Tanimoto similarity and distance.

Returns:: Tanimoto distance.

property tanimoto_i

Tanimoto-I

\(\frac{a}{2a+b+c}\)

Returns:: Tanimoto-I.

property tanimoto_ii

Tanimoto-II

\(\frac{a}{b + c}\)

Returns:: Tanimoto-II.

property tarantula

Tarantula

\(\frac{a(c+d)}{c(a+b)}\)

Returns:: Tarantula.

property tarwid

Tarwind

\(\frac{na - (a+b)(a+c)}{na + (a+b)(a+c)}\)

Returns:: Tarwind.

property tetrachoric

Tetrachoric correlation ranges from \([-1, 1]\), where 0 indicates no agreement, 1 indicates perfect agreement and -1 indicates perfect disagreement.

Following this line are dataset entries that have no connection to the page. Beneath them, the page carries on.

DFT results

CoPd3 in P63/mmc, no. 194, on the lattice of CoNi3; DFT-PBEsol; average DOS within approximately ±0.2 eV of the Fermi level: 1.101 states/eV per atom; spin polarisation near the Fermi level: -47.66 %; highest spin moment of any atom: 1.712 μB [experiment: unstrained CoPd3 (alloy, Fm-3m): ordered moment = 2 μB (for Co, neutron diffuse scattering)]
O5Sc2Zr in Cmc21, no. 36; rigid-ion Morse (force field) (remark: without LO-TO splitting); highest Γ-point phonon frequency: 894 1/cm
AsNi2SbZn2 in P4mm, no. 99, -1.5% uniaxial strain along [001]; DFT-PBE; average DOS within approximately ±0.2 eV of the Fermi level: 0.398 states/eV per atom
Hf2ZrTiSe8 in P-3m1; DFT (LDA); average DOS within approximately ±0.4 eV of the Fermi level: 0.230 states/eV per atom
AgF7FeZn2 in Imma, no. 74; DFT (r2SCAN); highest spin moment of any atom: 3.720 μB
Mo2Nb2S5Se3, freestanding sheet, +1% biaxial strain in its plane; DFT-PBE; average nearest-neighbour interatomic distance: 2.469 Å; thickness d from the bottommost to the topmost atom: 3.447 Å; shortest Mo–X distance (X in the first shell): 2.419 Å; maximum first-shell bond length around molybdenum: 2.575 Å
SiO2 (silica) in P6222, no. 180, +2.4% biaxial strain in the (10-10) plane; DFT (r2SCAN); electron effective mass: 0.52 mₑ [experiment: SiO2 (amorphous): electron mass = 0.5 m_e (film, tunnelling effective mass, thermally grown thin oxide, Fowler-Nordheim tunnelling)]
CdMnSe2 in Pm, no. 6, +2% biaxial strain in the (100) plane; DFT (r2SCAN); harmonic average of the effective mass of holes over crystal directions: 0.417 mₑ; highest spin moment of any atom: 4.402 μB; elastic strain energy: 5.616 meV/atom; mean in-plane stress (negative in compression): 1.627 GPa
B2 RhAl in Pm-3m; DFT-PBEsol; ρ_calc: 8.213 g/cc; average nearest-neighbour interatomic distance: 2.574 Å; lattice parameter a: 2.972 Å; mean distance d_avg of the 8 nearest atoms from the Rh site: 2.574 Å [experiment: density = 8.1 g/cm³ (X-ray), a = 2.98 Å (CsCl type)]
BiTaTe4 in P2/m, no. 10; DFT (LDA); E_f: -0.1 eV/atom
BaSrTi2O6 in P4/mmm; DFT-PBEsol (remark: doubtful); lowest optical phonon frequency at Γ (imaginary shown as negative): -122.8 1/cm
Hg2MgS4Zn in P3m1, no. 156, P3m1 order with 10% unlike pairs; PET-MAD-S 1.6+D3(BJ) (machine-learned potential); average volume per atom: 23 A^3/atom
GeSi2 in I-4m2, no. 119; GFN1-xTB (tight binding); average volume per atom: 23 A^3/atom
GaP2Sb in P-4m2, no. 115, on the lattice of GaAlP2; DFT-PBEsol; average nearest-neighbour interatomic distance: 2.303 Å; mean distance d_avg of the 4 nearest atoms from the Sb site: 2.503 Å
ordered Ta0.75Nb0.25C in Pm-3m, no. 221; MACE-MPA-0 (machine-learned potential); polycrystalline P-wave velocity: 7.187 km s⁻¹; S-wave velocity of the polycrystalline material: 4.059 km s⁻¹; Debye temperature from elastic constants: 600.1 K
Ti3VSi4 in Pmmm; PET-OMat-S (machine-learned potential); average volume per atom: 14 A^3/atom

if \(b=0\) or \(c=0\), 1.0
if \(a=0\) or \(b=0\), -1.0
else, \(\frac{y-1}{y+1}, y={\left(\frac{da}{bc}\right)}^{\frac{\pi}{4}}\)

References

Returns:: Tetrachoric correlation.

property tschuprow_t

Tschuprow’s T.

Returns:: Tschuprow’s T.

tversky_index(theta=1, phi=0)

Compute’s Tversky’s Index.

\(\frac{a}{a+\theta b+\phi c}\)

\(\theta\) and \(\phi\) are typically between \([0,1]\) and \(\theta + \phi = 1\).

Parameters:

theta – Weight \([0,1]\) of how important match on row variable is. Default 1.
phi – Weight \([0,1]\) of how important match on column variable is. Default 0.

Returns:

Tversky’s Index.

property vari

Vari

\(\frac{b+c}{4a+4b+4c+4d}\)

Returns:: Vari (distance).

property yule_q

Yule’s Q

\(\frac{ad-bc}{ad+bc}\)

Also, Yule’s Q is based off of the odds ratio or cross-product ratio, \(\alpha\).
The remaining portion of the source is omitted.